In our experience, most retailers still rely on swiping cards with some preferring chip-enabled payments and very few accepting tap-and-go style credit cards. In many cases, purchasers need to sign either an electronic pad or paper receipt.
Apple Pay changed that process and the Apple Watch continues that revolution. When it launched in the US, Apple Pay supported a huge proportion of the US credit card market but it wasn’t everyone. And, some retailers in the US switched off Apple Pay support as they had pre-existing deals with the Mobile Customer Exchange, or MCX, and their CurrentC payments platform.
Earlier this week, during their quarterly earnings call, Apple CEO Tim Cook said major MCX member Best Buy will roll out in-store Apple Pay support later this year.

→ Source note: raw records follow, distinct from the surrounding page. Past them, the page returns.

compound  space group  method  result
tetragonal CsPb2Br5  #140  r²SCAN+rVV10  first-neighbor distance r(Pb–Br) 2.93 Å; first-neighbor distance r(Cs–Br) 3.67 Å
Ba-Zn compound Ba5Zn2  #15  r2SCAN  first-neighbor distance r(Ba–Zn) 3.42 Å
NaCu2O2  Pnma  r²SCAN+U  first-neighbor distance r(Cu–O) 1.85 Å; first-neighbor distance r(Na–O) 2.29 Å
RbBa2V2F11 (rubidium barium vanadium fluoride)  #139  r²SCAN+U  first-neighbor distance r(V–F) 1.92 Å; first-neighbor distance r(Ba–F) 2.79 Å; first-neighbor distance r(Rb–F) 3.05 Å
RhPdZnGa  P4mm  r2SCAN  first-neighbor distance r(Rh–Ga) 2.56 Å; first-neighbor distance r(Rh–Zn) 2.62 Å; first-neighbor distance r(Pd–Ga) 2.64 Å
Y2MnO2Se2  #12  r2SCAN  first-neighbor distance r(Mn–O) 2.02 Å; first-neighbor distance r(Y–O) 2.21 Å; first-neighbor distance r(Mn–Se) 2.77 Å
Ba-Pd-Ga compound BaPdGa3  #63  r2SCAN  first-neighbor distance r(Pd–Ga) 2.61 Å; first-neighbor distance r(Ba–Ga) 3.31 Å
PbMgBr4  P2/m  r²SCAN+rVV10  first-neighbor distance r(Mg–Br) 2.70 Å; first-neighbor distance r(Pb–Br) 3.01 Å
K3Ag2CeBr9 (potassium silver cerium bromide)  #164  r²SCAN+rVV10  first-neighbor distance r(Ag–Br) 2.72 Å; first-neighbor distance r(Ce–Br) 2.78 Å; first-neighbor distance r(K–Br) 3.33 Å
Sc8PtAg2  C2/m  r2SCAN  first-neighbor distance r(Sc–Ag) 2.70 Å; first-neighbor distance r(Sc–Pt) 2.72 Å
Rh-Zn compound Rh5Zn  #12  r2SCAN  shortest Rh–Rh bond length 2.66 Å; first-neighbor distance r(Rh–Zn) 2.67 Å
CuNi2Mn3(PO4)6  P1  r²SCAN+U  first-neighbor distance r(P–O) 1.48 Å; first-neighbor distance r(Mn–O) 1.81 Å; first-neighbor distance r(Cu–O) 1.90 Å; first-neighbor distance r(Ni–O) 2.04 Å
Cs2TbDyS4 (cesium terbium dysprosium sulfide)  #164  r²SCAN+rVV10  first-neighbor distance r(Dy–S) 2.76 Å; first-neighbor distance r(Tb–S) 2.77 Å; first-neighbor distance r(Cs–S) 3.45 Å
CsNi2S3 (cesium nickel sulfide)  #164  r2SCAN  first-neighbor distance r(Ni–S) 2.20 Å; first-neighbor distance r(Cs–Ni) 3.50 Å
NaLa(SeO4)2  #2  r2SCAN  first-neighbor distance r(Se–O) 1.64 Å; first-neighbor distance r(La–O) 2.41 Å; first-neighbor distance r(Na–O) 2.42 Å
Sr2NAt  #166  r²SCAN+rVV10  first-neighbor distance r(Sr–N) 2.67 Å; first-neighbor distance r(Sr–At) 3.51 Å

r2SCAN run on cubic HoAgCdZn [F-43m, No. 216] finished: mean atomic volume = 19.7 Å³ per atom
r2SCAN run on monoclinic LaSI (lanthanum sulfide iodide) [P21/c, No. 14] finished: D_calc = 5.07 g/cc, E_compound − E_competing phases = 20 meV per atom, cohesive energy per atom = 4.92 eV per atom; vs experiment: LaSI (orthorhombic, Pbca): density 5.18 g/cm³ (X-ray density)
PBEsol run on orthorhombic BaPdBiSb [Cmcm, No. 63] finished: E_f = -0.76 eV per atom
r2SCAN run on tetragonal KBa2AlTe4 [I-42m, No. 121] finished: D_calc = 4.80 g/cc, cohesive energy per atom = 3.67 eV per atom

And MCX has now let their CEO Dekkers Davidson go, replacing him with payments veteran Brian V. Mooney.
It’s expected that other retailers will follow Best Buy’s lead. Simply put, although Apple is not the only phone maker to use a SecurCore chip, which is at the heart of the Secure Enclave chip that ensures payment information is handled securely, they are currently the only party that has the combination of good software, relationships with credit card companies and banks and the hardware.
Other parties have tried to get into the payments business – most notably some telecommunications carriers – but none have had all the pieces Apple has assembled.
We’re now seeing the wagons circling around CurrentC. MCX’s exclusivity with members is falling away, Apple is expanding its reach with banks and credit card companies, iPhone sales continue to rise and the Apple Watch offers consumers another simple payment tool. It’s opposition is fragmented, rooted in less secure technology for the most part and retailer, rather than customer, focussed.